I did the following work: I have a defined function f(x). Since abs(f*(x)) <= B, it follows that abs(R(x)) <= (abs(x)^n)/n! for n in N and x in R where (R(x)) denotes the sequence of remainders. I know that lim as n goes to infinity of (R(x)) = 0 for each x in R. Because the sequence of remainders converges to 0 for each x in some interval {x: abs(x-c) < R}, I can write that f(x) = summation from n = 0 to infinity of [f*(c)/(n!)]*(x-c)^n. Evaluating at c = 0, the Taylor expansion becomes the summation from n = 0 to infinity of [f*(0)/(n!)]*x^n.
I use the Cauchy-Hadamard Theorem, which states that if R is the radius of convergence of the power series sum(a_n*x^n), then the series is absolutely convergent if abs(x) < R. Since abs(x) < R, I know that the above Taylor series expansion does converge.
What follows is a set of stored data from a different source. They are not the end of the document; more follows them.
r2SCAN+D3(BJ) gives monoclinic ordered Na0.75Li0.25CuS in C2/m, no. 12 a harmonic average of the effective mass of holes over crystal directions of 0.332 mₑ and a formation energy referenced to the P63/mmc phases of NaCuS and LiCuS of 8.080 meV/atom.

mTASK gives triclinic AlPS2Te2 in P1, no. 1 (remark: doubtful) a harmonic average of the effective mass of holes over crystal directions of 1.004 mₑ.

DFT (PBEsol) gives KRb3Cl4F4 in Amm2 (remark: doubtful) a harmonic average of the effective mass of holes over crystal directions of 3.707 mₑ.

DFT (r2SCAN) predicts that orthorhombic LaInS3 in Pnma, no. 62 has a harmonic average of the effective mass of holes over crystal directions of 0.617 mₑ and a highest zone-center phonon frequency of the computed cell of 324.0 cm^-1.

PBEsol+D3(BJ) gives monoclinic Mg4CdZnO6 in P2/m, no. 10 a harmonic average of the effective mass of holes over crystal directions of 1.070 mₑ.

hybrid DFT (HSE06) gives monoclinic Na2MoO2Te2 in C2/c, no. 15 (remark: doubtful) a harmonic average of the effective mass of holes over crystal directions of 1.104 mₑ.

DFT (r2SCAN) predicts that orthorhombic ordered GaP0.25As0.5Sb0.25 in Pmm2, no. 25 (remark: doubtful) has a harmonic average of the effective mass of holes over crystal directions of 0.124 mₑ.

TASK gives trigonal CsTiO6Cl in P312, no. 149 (remark: doubtful) a harmonic average of the effective mass of holes over crystal directions of 3.283 mₑ.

Computed values

intermetallic BaSrIn$_{2}$Sn$_{2}$ (space group #194) was studied in r²SCAN, where its interband ε2 (0.5 eV) equals 5.2, its interband ε2 (0.75 eV) equals 23, its interband ε2 (1 eV) equals 18, its interband ε2 (1.25 eV) equals 19, its interband ε2 (1.5 eV) equals 19 and its interband ε2 (2 eV) equals 22.
Within r²SCAN, Sc2FeRh (space group P4/mmm) is found to have an interband ε2 (0.5 eV) of 53, an interband ε2 (0.75 eV) of 43, an interband ε2 (1 eV) of 36, an interband ε2 (1.25 eV) of 24, an interband ε2 (1.5 eV) of 17 and an interband ε2 (2 eV) of 14.
Mg5Ag6Zn (space group Immm) was studied in r²SCAN, where its interband ε2 (0.5 eV) equals 61, its interband ε2 (0.75 eV) equals 22, its interband ε2 (1 eV) equals 8.2, its interband ε2 (1.25 eV) equals 5.4, its interband ε2 (1.5 eV) equals 5.6 and its interband ε2 (2 eV) equals 16.
Within r²SCAN, intermetallic La$_{12}$Rh$_{6}$In (space group #204) is found to have an interband ε2 (0.5 eV) of 55, an interband ε2 (0.75 eV) of 45, an interband ε2 (1 eV) of 46, an interband ε2 (1.25 eV) of 37, an interband ε2 (1.5 eV) of 26 and an interband ε2 (2 eV) of 18.
Within r2SCAN+rVV10, the silver molybdenum telluride AgMo$_{6}$Te$_{6}$ (space group #12) is found to have an interband ε2 (0.5 eV) of 2.0, an interband ε2 (0.75 eV) of 4.3, an interband ε2 (1 eV) of 4.5, an interband ε2 (1.25 eV) of 8.8, an interband ε2 (1.5 eV) of 10 and an interband ε2 (2 eV) of 15.
intermetallic La$_{2}$Ru$_{2}$Ga (space group #64) was studied in r²SCAN, where its interband ε2 (0.5 eV) equals 30, its interband ε2 (0.75 eV) equals 31, its interband ε2 (1 eV) equals 32, its interband ε2 (1.25 eV) equals 32, its interband ε2 (1.5 eV) equals 31 and its interband ε2 (2 eV) equals 26.
the yttrium platinum indium silicide Y$_{2}$Pt$_{4}$InSi$_{3}$ (space group #115) was studied in r²SCAN, where its interband ε2 (3 eV) equals 8.6 and its interband ε2 (5 eV) equals 8.6.
intermetallic Ca$_{6}$AgZn$_{5}$ (space group #65) was studied in r²SCAN, where its interband ε2 (3 eV) equals 6.5 and its interband ε2 (5 eV) equals 3.8.
intermetallic Sc$_{4}$Ru$_{2}$PdIn (space group #166) was studied in r²SCAN, where its interband ε2 (0.5 eV) equals 121, its interband ε2 (0.75 eV) equals 61, its interband ε2 (1 eV) equals 38, its interband ε2 (1.25 eV) equals 20, its interband ε2 (1.5 eV) equals 14 and its interband ε2 (2 eV) equals 12.
LaPd2Al (space group P63/mmc) was studied in r²SCAN, where its interband ε2 (3 eV) equals 10 and its interband ε2 (5 eV) equals 6.7.
Within r²SCAN, intermetallic LaPd$_{4}$Bi (space group #216) is found to have an interband ε2 (3 eV) of 15 and an interband ε2 (5 eV) of 8.1.
the manganese nickel copper nitride MnNi$_{2}$CuN (space group #123) was studied in r²SCAN, where its interband ε2 (3 eV) equals 12 and its interband ε2 (5 eV) equals 9.4.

But how do I show it converges to f(x)?

I need to prove that if f is defined for abs(x) < R and if there exists a constant B such that abs(f*(x)) <= B (where f*(x) denotes the n derivatives of f) for all abs(x) < R and n in the natural numbers, then the Taylor Series expansion,
summation from n = 0 to infinity of [f*(0)/(n!)]*x^n converges to f(x) for abs(x) < R.
Let $x\in (-R,R)$ where $R>0$ and $x\not = 0$ (at $x=0$ the series converges at there is nothing to prove). Let $T_n(x) = \sum_{k=0}^n \frac{f^{(k)}(0)}{k!}x^k$ and let $R_n(x) = f(x) - T_n (x)$ then by Lagrange remainder we have that $\left| R_n(x) \right| = \left| \frac{f^{(n+1)}(y)}{(n+1)!} x^{n+1} \right|$ where $y$ is between $0$ and $x$, this means that $|R_n(x)| \leq \frac{B R^{n+1}}{(n+1)!}$ but $\frac{R^{n+1}}{(n+1)!} \to 0$.

3. Where does this show that it converges to f(x)?

BTW thanks for the help.